Sola scriptura is simply a boundary fence that helps us to know with some degree of certainty what the church ought to focus on in its proclamation. N.T. Wright defines the contours of the doctrine like this:

 [Sola scriptura] provided, on the one hand, a statute of limitations: nothing beyond Scripture is to be taught as needing to be believed in order for one to be saved. One the other hand, it gave a basic signpost on the way: the great truths taught in scripture are indeed the way of salvation, and those instructed with the teaching office in the church have no right to use that office to teach anything else.

(Wright, Scripture and the Authority of God, 72-3).

It’s also a boundary line for the individual Christian in order for us to settle for ourselves the answer to the questions: Who is God? What must I believe to be saved? Is there meaning to my life? It’s a way of placing the Bible where it ought to be: front and center in the belief and practice of the Christian community:


When expounded faithfully, with proper attention given to the central New Testament emphasis on the cross and resurrection of Jesus Christ as the turning point of all history…God’s word [will] once again do a fresh work in the hearts and lives of ordinary people. (Wright, 73).

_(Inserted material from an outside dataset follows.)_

0.9063, 0.5792, 0.9174], ["Ga", 0.4929, 0.2803, 0.8763], ["Ga", 0.7542, 0.1011, 0.851], ["Zn", 0.5928, 0.0554, 0.7464], ["Ga", 0.426, 0.7078, 0.7224], ["Zn", 0.0145, 0.3994, 0.876], ["Ga", 0.3691, 0.2129, 0.6945], ["O", 0.6575, 0.9517, 0.6641], ["O", 0.1331, 0.7996, 0.6218], ["O", 0.8407, 0.0395, 0.8261], ["O", 0.4486, 0.6513, 0.7578], ["Ga", 0.4115, 0.8585, 0.7999], ["Zn", 0.4833, 0.2534, 0.7539], ["Ga", 0.4149, 0.9615, 0.6928], ["Ga", 0.2331, 0.3317, 0.8995], ["O", 0.188, 0.3956, 0.9654]]}, "definitions": "The barrier for holes is the channel's valence edge less the insulator's, and that for electrons is the insulator's conduction edge less the channel's. By our own rule, the glass's valence edge passes over one filled level for every 20 anions, which in oxides usually puts it 0.2 to 0.7 eV under the highest, and with nitrogen can put it further. Its conduction edge passes over up to as many empty levels that are spread over fewer than ten atoms.", "run_times": ["r²SCAN and HSE06 on the channel's crystal (4 atoms): 11 s on 16 vCPUs (Intel Xeon).", "melt, quench and vibrations of the glass with PET-MAD, 6 runs (132 atoms): 1,485 to 2,927 s each on 4 vCPUs (AMD EPYC, Intel Xeon).", "r²SCAN relaxation of the glass in the DFT code, 6 runs (132 atoms): 307 to 552 s each on 16 vCPUs (Intel Xeon).", "levels of the glass in the DFT code, once with HSE06 and twice with dielectric-dependent PBE0, 6 runs (132 atoms): 483 to 1,425 s each on 16 vCPUs (AMD EPYC, Intel Xeon).", "melt and quench of the insulator on the channel with PET-MAD, 10 runs (309 atoms): 1,252 to 4,178 s each on 16 vCPUs (AMD EPYC, Intel Xeon).", "r²SCAN relaxation of the stack in the DFT code, 10 runs (399 atoms): 304 to 793 s each on 16 vCPUs (AMD EPYC, Intel Xeon)."]}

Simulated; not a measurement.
{"formula": "NiAs2O4", "space_group": "P4_2/mbc", "property": "phonon spectrum", "method": {"name": "harmonic phonons by finite displacements in r²SCAN+U", "program": "The DFT code for the forces and phonopy 4.13 for the interpolation, with our own scripts for the force constants and sums", "known_error": "In our tests of r²SCAN on magnetic insulators, mostly with a U, the highest optical frequency at Γ, without any longitudinal shift, was typically 1% from the measured one and at worst 35% (17 crystals), and the entropy, which lacks the spins' part, up to 22% too low (4)."}, "notes": ["The force constants are from frozen waves at 6 distinct wavevectors, on a superlattice that is at least 11 Å across.", "The LO–TO splitting is from Born charges and ε∞ found by perturbation theory with PBEsol+U, on the crystal as relaxed in PBEsol+U, with a U of 6.2 eV on Ni, so the longitudinal modes and the highest frequency are less sure than the rest.", "The sums over the modes are given whether or not the crystal survives to each temperature, and leave out anharmonicity, thermal expansion and the spins' part.", "An instability between the calculated wavevectors could be missed, as could a weak one to a uniform strain.", "The Debye temperature is that of a Debye spectrum with the same mean frequency, and can lie far from the usual one, which rests on the sound waves.", "The dispersion's lines are in the reciprocal axes of the conventional cell, and run from Γ up to the wave that doubles the primitive cell. A point with * is interpolated, which is least sure for the lowest branches, and can make a real mode imaginary. At ζ = 0 the longitudinal modes have their shift for that direction.", "The remaining notes are on the crystal's structure and ground state.", "In our tests on oxides of divalent Mn or Ni, the gap in r²SCAN with a U was mostly too narrow, by up to 1.8 eV.", "r²SCAN+U can choose the wrong magnetic order, or give one to a crystal that really has none."], "structure": {"cell": {"a": 8.263, "c": 5.642}, "sites": [["Ni", "4d", 0, 0.5, 0.25], ["As", "8h", 0.1709, 0.1848, 0], ["O", "8g", 0.1823, 0.6823, 0.25], ["O", "8h", 0.1368, 0.3917, 0]], "relaxed_in": "r²SCAN+U (U = 2.4 eV on Ni)", "starting_structure": "a calculated one from the Materials Project"}, "values": {"has_imaginary_modes": false, "highest_frequency_cm-1": 826, "optical_frequencies_at_gamma_cm-1": [57, 79, 79, 91, 107, 111, 111, 120, 123, 134, 134, 140, 145, 150, 150, 157, 157, 163, 163, 165, 165, 177, 201, 202, 206, 206, 206, 216, 216, 219, 248, 253, 263, 268, 268, 281, 281, 290, 290, 294, 333, 357, 381, 381, 382, 382, 400, 400, 406, 408, 416, 431, 436, 441, 441, 445, 454, 457, 457, 462, 495, 517, 519, 534, 534, 537, 537, 565, 568, 592, 593, 593, 634, 727, 727, 740, 766, 766, 780, 793, 826], "frequencies_at_zone_boundary_cm-1": {"M": [33, 33, 61, 61, 73, 73, 79, 79, 90, 90, 120, 120, 145, 145, 148, 148, 153, 153, 156, 156, 166, 166, 167, 167, 193, 193, 209, 209, 209, 209, 213, 213, 225, 225, 258, 258, 258, 258, 282, 282, 283, 283, 315, 315, 382, 382, 382, 382, 393, 393, 405, 405, 418, 418, 439, 439, 446, 446, 447, 447, 453, 453, 459, 459, 533, 533, 537, 537, 551, 551, 564, 564, 601, 601, 602, 602, 752, 752, 761, 761, 774, 774, 816, 816], "X": [54, 54, 59, 59, 79, 79, 85, 85, 98, 98, 117, 117, 119, 119, 155, 155, 157, 157, 163, 163, 163, 163, 164, 164, 184, 184, 185, 185, 213, 213, 220, 220, 244, 244, 263, 263, 270, 270, 273, 273, 283, 283, 317, 317, 374, 374, 382, 382, 391, 391, 409, 409, 423, 423, 429, 429, 439, 439, 451, 451, 459, 459, 471, 471, 527, 527, 527, 527, 556, 556, 567, 567, 593, 593, 614, 614, 737, 737, 761, 761, 784, 784, 816, 816], "Z": [70, 70, 86, 86, 88, 88, 103, 103, 118, 118, 121, 121, 134, 134, 143, 143, 147, 147, 154, 154, 172, 172, 184, 184, 195, 195, 219, 219, 226, 226, 232, 232, 239, 239, 242, 242, 255, 255, 258, 258, 273, 273, 278, 278, 378, 378, 386, 386, 399, 399, 416, 416, 435, 435, 436, 436, 446, 446, 482, 482, 512, 512, 515, 515, 521, 521, 523, 523, 545, 545, 575, 575, 593, 593, 658, 658, 726, 726, 759, 759, 764, 764, 801, 801], "R": [76, 76, 80, 80, 89, 89, 92, 92, 114, 114, 123, 123, 127, 127, 131, 131, 159, 159, 168, 168, 183, 183, 191, 191, 208, 208, 209, 209, 215, 215, 215, 215, 228, 228, 235, 235, 261, 261, 268, 268, 276, 276, 280, 280, 383, 383, 384, 384, 406, 406, 409, 409, 435, 435, 439, 439, 454, 454, 459, 459, 512, 512, 513, 513, 526, 526, 526, 526, 560, 560, 566, 566, 602, 602, 625, 625, 736, 736, 760, 760, 782, 782, 789, 789], "A": [84, 84, 84, 84, 87, 87, 87, 87, 107, 107, 107, 107, 148, 148, 148, 148, 154, 154, 154, 154, 176, 176, 176, 176, 206, 206, 206, 206, 232, 232, 232, 232, 234, 234, 234, 234, 267, 267, 267, 267, 268, 268, 268, 268, 394, 394, 394, 394, 395, 395, 395, 395, 441, 441, 441, 441, 452, 452, 452, 452, 517, 517, 517, 517, 524, 524, 524, 524, 566, 566, 566, 566, 602, 602, 602, 602, 758, 758, 758, 758, 781, 781, 781, 781]}, "dispersion_cm-1": {"(ζ, 0, 0)": {"ζ = 0": [0, 0, 0, 57, 79, 79, 91, 107, 111, 113, 120, 123, 133, 134, 140, 145, 150, 150, 157, 157, 163, 163, 165, 165, 177, 201, 202, 206, 206, 208, 216, 216, 219, 248, 253, 263, 268, 272, 281, 281, 290, 290, 294, 333, 357, 381, 382, 382, 398, 400, 406, 408, 409, 416, 431, 436, 441, 441, 445, 454, 457, 457, 462, 495, 517, 519, 534, 537, 537, 563, 565, 568, 592, 593, 598, 634, 727, 740, 762, 766, 780, 793, 794, 826], "ζ = 1/4*": [29, 34, 43, 60, 72, 81, 89, 99, 105, 114, 117, 118, 119, 128, 147, 155, 155, 155, 157, 160, 161, 161, 166, 167, 177, 188, 194, 199, 208, 213, 215, 221, 231, 245, 260, 266, 266, 271, 278, 279, 280, 288, 305, 328, 362, 382, 382, 382, 392, 396, 405, 411, 416, 419, 429, 437, 438, 443, 446, 453, 456, 459, 461, 488, 520, 520, 532, 534, 545, 563, 564, 568, 590, 596, 601, 628, 730, 740, 761, 764, 777, 791, 804, 823], "ζ = 1/2": [54, 54, 59, 59, 79, 79, 85, 85, 98, 98, 117, 117, 119, 119, 155, 155, 157, 157, 163, 163, 163, 163, 164, 164, 184, 184, 185, 185, 213, 213, 220, 220, 244, 244, 263, 263, 270, 270, 273, 273, 283, 283, 317, 317, 374, 374, 382, 382, 391, 391, 409, 409, 423, 423, 429, 429, 439, 439, 451, 451, 459, 459, 471, 471, 527, 527, 527, 527, 556, 556, 567, 567, 593, 593, 614, 614, 737, 737, 761, 761, 784, 784, 816, 816]}, "(ζ, ζ, 0)": {"ζ = 0": [0, 0, 0, 57, 79, 79, 91, 107, 111, 113, 120, 123, 133, 134, 140, 145, 150, 150, 157, 157, 163, 163, 165, 165, 177, 201, 202, 206, 206, 208, 216, 216, 219, 248, 253, 263, 268, 272, 281, 281, 290, 290, 294, 333, 357, 381, 382, 382, 398, 400, 406, 408, 409, 416, 431, 436, 441, 441, 445, 454, 457, 457, 462, 495, 517, 519, 534, 537, 537, 563, 565, 568, 592, 593, 598, 634, 727, 740, 762, 766, 780, 793, 794, 826], "ζ = 1/4*": [19, 39, 64, 66, 70, 79, 87, 90, 91, 100, 117, 120, 125, 139, 149, 152, 152, 154, 159, 159, 164, 165, 165, 165, 181, 185, 198, 202, 209, 210, 213, 217, 240, 241, 257, 258, 270, 271, 272, 278, 282, 286, 309, 324, 367, 382, 382, 386, 389, 401, 402, 411, 413, 424, 427, 437, 440, 444, 446, 454, 454, 458, 460, 480, 523, 524, 533, 537, 546, 561, 563, 568, 591, 600, 600, 621, 739, 746, 756, 765, 774, 788, 808, 821], "ζ = 1/2": [33, 33, 61, 61, 73, 73, 79, 79, 90, 90, 120, 120, 145, 145, 148, 148, 153, 153, 156, 156, 166, 166, 167, 167, 193, 193, 209, 209, 209, 209, 213, 213, 225, 225, 258, 258, 258, 258, 282, 282, 283, 283, 315, 315, 382, 382, 382, 382, 393, 393, 405, 405, 418, 418, 439, 439, 446, 446, 447, 447, 453, 453, 459, 459, 533, 533, 537, 537, 551, 551, 564, 564, 601, 601, 602, 602, 752, 752, 761, 761, 774, 774, 816, 816]}, "(0, 0, ζ)": {"ζ = 0": [0, 0, 0, 57, 79, 79, 91, 107, 111, 111, 123, 128, 133, 133, 140, 145, 150, 150, 157, 157, 163, 163, 165, 165, 177, 201, 202, 206, 206, 207, 216, 216, 219, 248, 253, 263, 268, 268, 281, 281, 290, 290, 294, 333, 357, 381, 381, 382, 382, 400, 400, 406, 408, 416, 431, 436, 441, 441, 446, 457, 457, 462, 495, 517, 519, 534, 534, 537, 537, 565, 568, 592, 593, 593, 634, 661, 727, 727, 740, 766, 766, 780, 793, 826], "ζ = 1/4*": [40, 40, 65, 79, 91, 91, 102, 102, 111, 111, 125, 125, 127, 139, 141, 141, 142, 150, 157, 157, 162, 169, 181, 181, 188, 195, 202, 202, 215, 219, 222, 229, 229, 232, 246, 260, 260, 264, 265, 265, 281, 281, 285, 319, 363, 382, 382, 395, 395, 396, 410, 410, 410, 417, 432, 440, 450, 450, 459, 485, 492, 492, 495, 514, 515, 528, 528, 531, 531, 549, 574, 589, 589, 601, 644, 662, 727, 727, 746, 765, 765, 773, 793, 817], "ζ = 1/2": [70, 70, 86, 86, 88, 88, 103, 103, 118, 118, 121, 121, 134, 134, 143, 143, 147, 147, 154, 154, 172, 172, 184, 184, 195, 195, 219, 219, 226, 226, 232, 232, 239, 239, 242, 242, 255, 255, 258, 258, 273, 273, 278, 278, 378, 378, 386, 386, 399, 399, 416, 416, 435, 435, 436, 436, 446, 446, 482, 482, 512, 512, 515, 515, 521, 521, 523, 523, 545, 545, 575, 575, 593, 593, 658, 658, 726, 726, 759, 759, 764, 764, 801, 801]}}, "density_of_states": {"bin_width_cm-1": 50, "percent_of_modes": [1, 9, 9, 12, 10, 9, 1, 7, 10, 5, 9, 5, 3, 0, 2, 6, 1]}, "mean_frequency_cm-1": 350, "mean_frequency_by_element_cm-1": {"Ni": 231, "As": 229, "O": 440}, "debye_temperature_of_the_mean_frequency_K": 671, "widest_gap_cm-1": 64, "branch_groups": [{"branches": 44, "range_cm-1": [0, 333], "kinetic_energy_percent": {"As": 44, "O": 33, "Ni": 24}}, {"branches": 32, "range_cm-1": [357, 662], "kinetic_energy_percent": {"O": 83, "As": 12}}, {"branches": 8, "range_cm-1": [726, 826], "kinetic_energy_percent": {"O": 88, "As": 11}}], "zero_point_energy_meV_per_atom": 65.0, "vibrational_free_energy_meV_per_atom": {"50 K": 65, "100 K": 63, "200 K": 53, "298 K": 35, "600 K": -55, "1000 K": -230}, "vibrational_entropy_J_per_K_mol_atoms": {"50 K": 1.6, "100 K": 5.5, "200 K": 13.7, "298 K": 20.6, "600 K": 35.7, "1000 K": 47.8}, "isochoric_heat_capacity_J_per_K_mol_atoms": {"50 K": 3.3, "100 K": 8.4, "200 K": 15.4, "298 K": 19.2, "600 K": 23.1, "1000 K": 24.3}, "isochoric_specific_heat_at_298_K_J_per_g_K": 0.493, "mean_on_site_force_constant_N_per_m": {"Ni": 224, "As": 355, "O": 221}, "rms_displacement_along_one_axis_at_298_K_Å": {"Ni": 0.079, "As": 0.086, "O": 0.1}, "rms_displacement_along_one_axis_at_0_K_Å": {"Ni": 0.04, "As": 0.039, "O": 0.059}, "rms_displacement_by_axis_at_298_K_Å": {"Ni": {"c": 0.067, "perpendicular to c": 0.084}, "As": {"c": 0.083, "perpendicular to c": 0.087}, "O": {"c": 0.08, "perpendicular to c": 0.109}}}, "ground_state": {"method": "r²SCAN+U", "program": "dft", "energy_above_hull_meV_per_atom": 0, "magnetic_order": "antiferromagnetic"}, "notes_on_the_results": {"notes": ["The optical frequencies at Γ are without the shift of the longitudinal modes, which takes none above the highest.", "The zone's boundary is listed only where a wave doubles the cell. The softest mode there has 45% of its kinetic energy on As, 31% on Ni and 24% on O, and moves the atoms mostly perpendicular to c. Ni moves furthest.", "The forces are those of its calculated antiferromagnetic order at 0 K."]}, "run_times": {"this_property": ["r²SCAN+U single point, 58 runs (spin-polarised): from 23 s (28 atoms, 64 k-points) to 2.0 min (56 atoms, 32 k-points) on 16 vCPUs (AMD EPYC), summing to 84 min.", "PBEsol+U single point (28 atoms, 24 k-points, spin-polarised): 21 s on 4 vCPUs (Intel Xeon Platinum 8488C).", "PBEsol+U single point (28 atoms, 175 k-points, spin-polarised): 24 s on 16 vCPUs (Intel Xeon).", "PBEsol+U relaxation (28 atoms, 24 k-points, spin-polarised, 6 steps): 44 s on 4 vCPUs (Intel Xeon 6975P-C).", "PBEsol+U single point with band energies (28 atoms, 175 k-points, bands at 50 k-points, spin-polarised): 4 s on one H100 GPU.", "PBEsol+U single point with band energies (28 atoms, 175 k-points, bands at 8 k-points, spin-polarised): 1.8 min on 4 vCPUs (AMD EPYC 7R32).", "PBEsol+U DFPT permittivity and Born charges with their ground state (28 atoms, 48 k-points, 96-point k-mesh for the field's response in a reduced basis, spin-polarised): 10 min on 16 vCPUs (Intel Xeon).", "phonopy, phonon spectrum and thermal properties from given force constants (28 atoms): 4 s on 4 vCPUs (AMD EPYC).", "phonopy, phonon density of states from given force constants (28 atoms): 3 s on 4 vCPUs (AMD EPYC).", "phonopy, phonon dispersion from given force constants (28 atoms): 2 s on 4 vCPUs (AMD EPYC).", "Together these used 25 vCPU-hours and 4 s of an H100."]}}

If we do this, are we susceptible to the charge that we are worshipping the Bible? We ought to bare this in mind. It is possible to allow the Bible to become an idol. As Christians we follow God who is Father, Son, and Holy Spirit. We do not worship the Scriptures. We appropriately value and esteem the Scriptures as communication or revelation from God. They are, if you will, an extension or God’s authority into our midst. They are given to us so that God may speak to us through them and that using them we may respond to God in worship. To borrow a familiar word, they are “the message” to us from God and so the authority of the Scriptures is one derived from their origin in the mind of God mysteriously expressed through the minds and pens of human authors.

The ultimate purpose of sola scriptura in my life and yours is to assure us that there is not some other authority that we must discover to find other secrets to the Christian life. There is not other source for discerning God’s will. We know all that we need to know about God and how we can be restored to him through the Bible. In this sense then, sola scriptura is one of the most practice doctrines imaginable.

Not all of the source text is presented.